Text under study:
Hi all,

Thanks for the KIP, Matthias. Yes, adding the `RETRY` option to
`ProductionExceptionhandler` enables us to have a further fix in order to
make KAFKA-16508 backward compatible.


@Sophie:
Regarding other built-in handlers: Do you mean 1) adding `RETRY` to
`DeserializationExceptionHandler`
interface and implementing `LogAndRetryExceptionHandler` class
subsequently, and 2) adding `RETRY` to the `ProcessingExceptionHandler`
interface and implementing `LogAndRetryProcessingExceptionHandler` class
subsequently? If yes, could these changes happen in a follow-up KIP?

I think having `RETRY` in both above-mentioned interfaces makes sense but
they are completely separated from `ProductionExceptionHandler` (? am I
right?🤔) which makes it possible to vote, and close this KIP and
corresponding PRs asap and go for the follow-up KIPs.

Thanks,

Alieh

On Sat, Jul 13, 2024 at 1:54 AM Matthias J. Sax <mj...@apache.org> wrote:

> After talking to a few people in-person, it seems there was concerns
> that KAFKA-16508 should be considered a backward incompatible change.
>
> While this KIP should address these incompatibility issue, the
> suggestion was to keep KAFKA-16508 in `trunk` for now, but revert it in
> the 3.9 branch after the branch was cut to not ship KAFKA-16508 in 3.9.
>
> We aim to get both, KAFKA-16508 and this KIP into 4.0 and thus would
> have a backward compatible solution. (If this KIP does not make it into
> 4.0, we would revert KAFKA-16508 in 4.0 branch, too.)
>
>
>
> For backward compatibility, there is still the question about the two
> built-in handlers and also custom handlers.
>
> Thinking about it more, I am not use if
> `LogAndFailExceptionProductionHandler` would actually need a change?
> With KAFKA-16508 we would just start fail for a unknown output topic
> instead of doing an infinite retry, what seems safe, and a desired
> change in behavior?
>
> For `LogAndContinueProcessingExceptionHandler` it's a little bit
> different? So far, we would have an infinite retry loop for an missing
> output topic. W/o a change for this handler, KAFKA-16508 would imply
> that we would start to drop record on the floor for an output topic
> which does not exist. -- I am frankly not sure if this change in
> behavior is desirable or not (I can see it both ways:
>
>   - The handler is designed to ignore errors and drop record on the
> floor (it still does this), so maybe its good to not change the handler
> (otherwise it would not "log and continue" any longer...) -- let it
> return RETRY does not really sound right, given the handlers name
>
>   - On the other hand, if somebody uses this handler in production, we
> would start to drop record for a new error case, and user might not be
> aware of it -- if an output topic is deleted by accident, it could
> result into severe data loss using this handler is use in prod
>
> If we don't change the handlers impl, it might be good to check if this
> handler is configured and log a WARN highlighting this change (this
> might be a good compromise)? -- Given that we aim for 4.0 release, such
> a change in behavior should actually be ok.

Work request:
In the email thread on the KIP that adds `RETRY`, into which release is it hoped that both KAFKA-16508 and the KIP will go?

Data extract:
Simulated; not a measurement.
{"formula": "TlCuScCl6", "space_group": "C2", "property": "relaxed structure and formation energy", "method": {"name": "r²SCAN+U+rVV10 (U = 3 eV on Cu)", "program": "our DFT code", "known_error": "On oxides, oxysalts and halides of mono- and divalent Cu in our tests, each left out of the fit of its elements' energies, it missed measured formation enthalpies by 0.02 eV per atom on average. Its competing phases and elements may have used any of our builds. Put on one zero, their energies agreed within 0.13 meV per atom in nine of ten, but about one magnetic run in fifty ended in another state."}, "notes": ["A learned potential took the relaxation's first steps, and DFT finished it. No distortion of lower symmetry was looked for, except any that an order of spins or orbitals brings, so the crystal may be unstable against one.", "The values with spin–orbit coupling rest on a further run, with no atom moved and the spins started along c. All the others leave it out. In our tests on six compounds, our DFT code and VASP differed by 0.01 eV per atom on average in the coupling's effect on the formation energy.", "The hull is built from a list of measured and predicted phases of these elements, in the same method. Most of those were relaxed by a learned potential and then loosely by DFT, which in a few left the potential's cell as it was.", "The energies of the metals with a U, and of O₂, F₂ and Cl₂, each have a shift that is fitted to measured formation enthalpies.", "A label such as Cl1 counts that element's sites, in the structure's order.", "Our list of phases has no other structure of this formula, so none was compared.", "Its gap is called direct or indirect in the zone of the magnetic cell, which is twice as large as the crystal's primitive cell and folds its bands.", "In our tests on five chlorides and bromides, the gap in r²SCAN with a U was up to 1.5 eV too narrow.", "r²SCAN+U+rVV10 can choose the wrong magnetic order, or give one to a crystal that really has none.", "Where Cu is beyond divalent, the gap and the moments can be false: r²SCAN with a U gave both to LaCuO₃, whose films are paramagnetic metals (Wang et al., arXiv:2504.07369, 2025)."], "caution": "Some of these results are doubtful; see the notes after them.", "values": {"formation_energy_eV_per_atom": -1.566, "energy_above_hull_meV_per_atom": 38, "band_gap_eV": 1.21, "gap_is_direct": false, "least_direct_gap_eV": 1.27, "density_g_per_cm3": 3.59, "volume_Å3_per_atom": 27.01, "magnetic_order": "antiferromagnetic", "kind_of_order_is_decided_in_this_method": true, "net_moment_μB_per_formula_unit": 0.0, "formation_energy_with_spin_orbit_eV_per_atom": -1.545, "band_gap_with_spin_orbit_eV": 1.2, "dimensions_of_bonding": 3, "is_polar": true, "nearest_neighbours_Å": {"Cu–Cl": 2.29, "Sc–Cl": 2.41, "Tl–Cl": 3.12}, "neighbours": {"Tl": "6 Cl (4 at 3.12 and 2 at 3.16 Å) [TlCl₆ octahedron, angles 78 to 112°]", "Cu": "6 Cl (2 at 2.29, 2 at 2.31 and 2 at 2.83 Å) [CuCl₆ octahedron, uneven bonds, angles 81 to 100°]", "Sc": "6 Cl (2 at 2.41, 2 at 2.52 and 2 at 2.54 Å) [ScCl₆ octahedron, angles 77 to 107°]", "Cl1": "1 Cu at 2.29 Å, 1 Sc at 2.54 Å (Cu–Cl–Sc 98°) and 1 Tl at 3.12 Å", "Cl2": "1 Sc at 2.41 Å, 1 Cu at 2.83 Å and 1 Tl at 3.12 Å", "Cl3": "1 Cu at 2.31 Å, 1 Sc at 2.52 Å (Cu–Cl–Sc 102°) and 1 Tl at 3.16 Å"}, "shortest_distances_of_other_pairs_Å": {"Cu–Sc": 3.66}, "lowest_mixture_of_other_formulas": [{"formula": "Tl3ScCl6", "space_group": "P4_2/m", "share_of_atoms": 0.37, "formation_energy_eV_per_atom": -1.712, "structure_is_by_analogy": true}, {"formula": "CuCl2", "space_group": "C2/m", "share_of_atoms": 0.333, "formation_energy_eV_per_atom": -0.754, "structure_is_from": "the Materials Project"}, {"formula": "ScCl3", "space_group": "R-3", "share_of_atoms": 0.296, "formation_energy_eV_per_atom": -2.426, "structure_is_from": "the Materials Project"}], "energy_above_that_mixture_meV_per_atom": 38}, "structure": {"cell": {"a": 6.717, "b": 10.627, "c": 6.837, "beta": 94.98}, "sites": [["Tl", "2a", 0, 0, 0], ["Cu", "2b", 0, 0.3158, 0.5], ["Sc", "2b", 0, 0.6598, 0.5], ["Cl", "4c", 0.1178, 0.4722, 0.7104], ["Cl", "4c", 0.178, 0.7946, 0.7396], ["Cl", "4c", 0.1867, 0.1661, 0.6786]], "relaxed_in": "r²SCAN+U+rVV10 (U = 3 eV on Cu)", "before_relaxation": {"source": "a calculated one from the Alexandria database", "space_group": "C2", "cell": {"a": 6.922, "b": 10.773, "c": 7.085, "beta": 95.47}, "sites": [["Tl", "2a", 0, 0, 0], ["Cu", "2b", 0, 0.3208, 0.5], ["Sc", "2b", 0, 0.6656, 0.5], ["Cl", "4c", 0.1128, 0.4768, 0.7046], ["Cl", "4c", 0.1669, 0.7971, 0.7384], ["Cl", "4c", 0.1882, 0.1723, 0.6673]]}}, "notes_on_the_results": {"notes": ["Through its 6 Cl, Tl shares corners with 6 Cu and 6 Sc. Through its 6 Cl, Cu shares edges with 3 Sc, and corners with 6 Tl. Through its 6 Cl, Sc shares edges with 3 Cu, and corners with 6 Tl.", "The formation energy is relative to hcp Tl, Cu's fitted energy, hcp Sc (ferromagnetic in r²SCAN+rVV10, unlike the real metal; the moments lower that metal by about 40 meV per Sc atom) and Cl₂'s fitted energy.", "Occupations of the d shells' natural orbitals, out of 1 for each spin, with U = 3 eV on Cu: Cu, majority 1.00 × 3, 0.99 × 2 and minority 1.00 × 3, 0.99, 0.45.", "The electrons with a U may settle in several states, and this is the lowest that a search found in this cell."]}, "run_times": {"relaxation_and_ground_state": ["The learned potential PET-MAD, first guess at the structure, which DFT may not use (9 atoms): 16 s on 4 vCPUs (Intel Xeon).", "Our DFT code, r²SCAN+U+rVV10 single point, 13 runs: from 16 s (9 atoms, 30 k-points, light settings) to 50 s (18 atoms, 15 k-points, spin-polarised, light settings) on 4 vCPUs (Intel Xeon), summing to 7.2 min.", "Our DFT code, r²SCAN+U+rVV10 single point, 2 runs (18 atoms, 18 k-points, spin-polarised, light settings): 15 to 18 s each on 16 vCPUs (Intel Xeon).", "Our DFT code, r²SCAN+U+rVV10 search for the lowest filling of the orbitals, 2 runs (spin-polarised, light settings): 28 s (9 atoms, 12 k-points) and 87 s (18 atoms, 9 k-points) on 4 vCPUs (Intel Xeon).", "Our DFT code, r²SCAN+U+rVV10 relaxation, 4 runs (spin-polarised): from 15 s (9 atoms, 180 k-points, 2 steps) to 30 s (18 atoms, 96 k-points, 2 steps) on 16 vCPUs (Intel Xeon), summing to 87 s.", "Our DFT code, r²SCAN+U+rVV10 single point with band energies, 4 runs (18 atoms, spin-polarised): from 24 s (18 k-points, bands at 12 k-points) to 80 s (96 k-points, bands at 49 k-points) on 16 vCPUs (Intel Xeon), summing to 3.1 min.", "Our DFT code, r²SCAN+U+rVV10+SOC single point with band energies (18 atoms, 18 k-points, bands at 12 k-points): 61 s on 16 vCPUs (Intel Xeon).", "Together these used 2.2 vCPU-hours."]}}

Result below:
4.0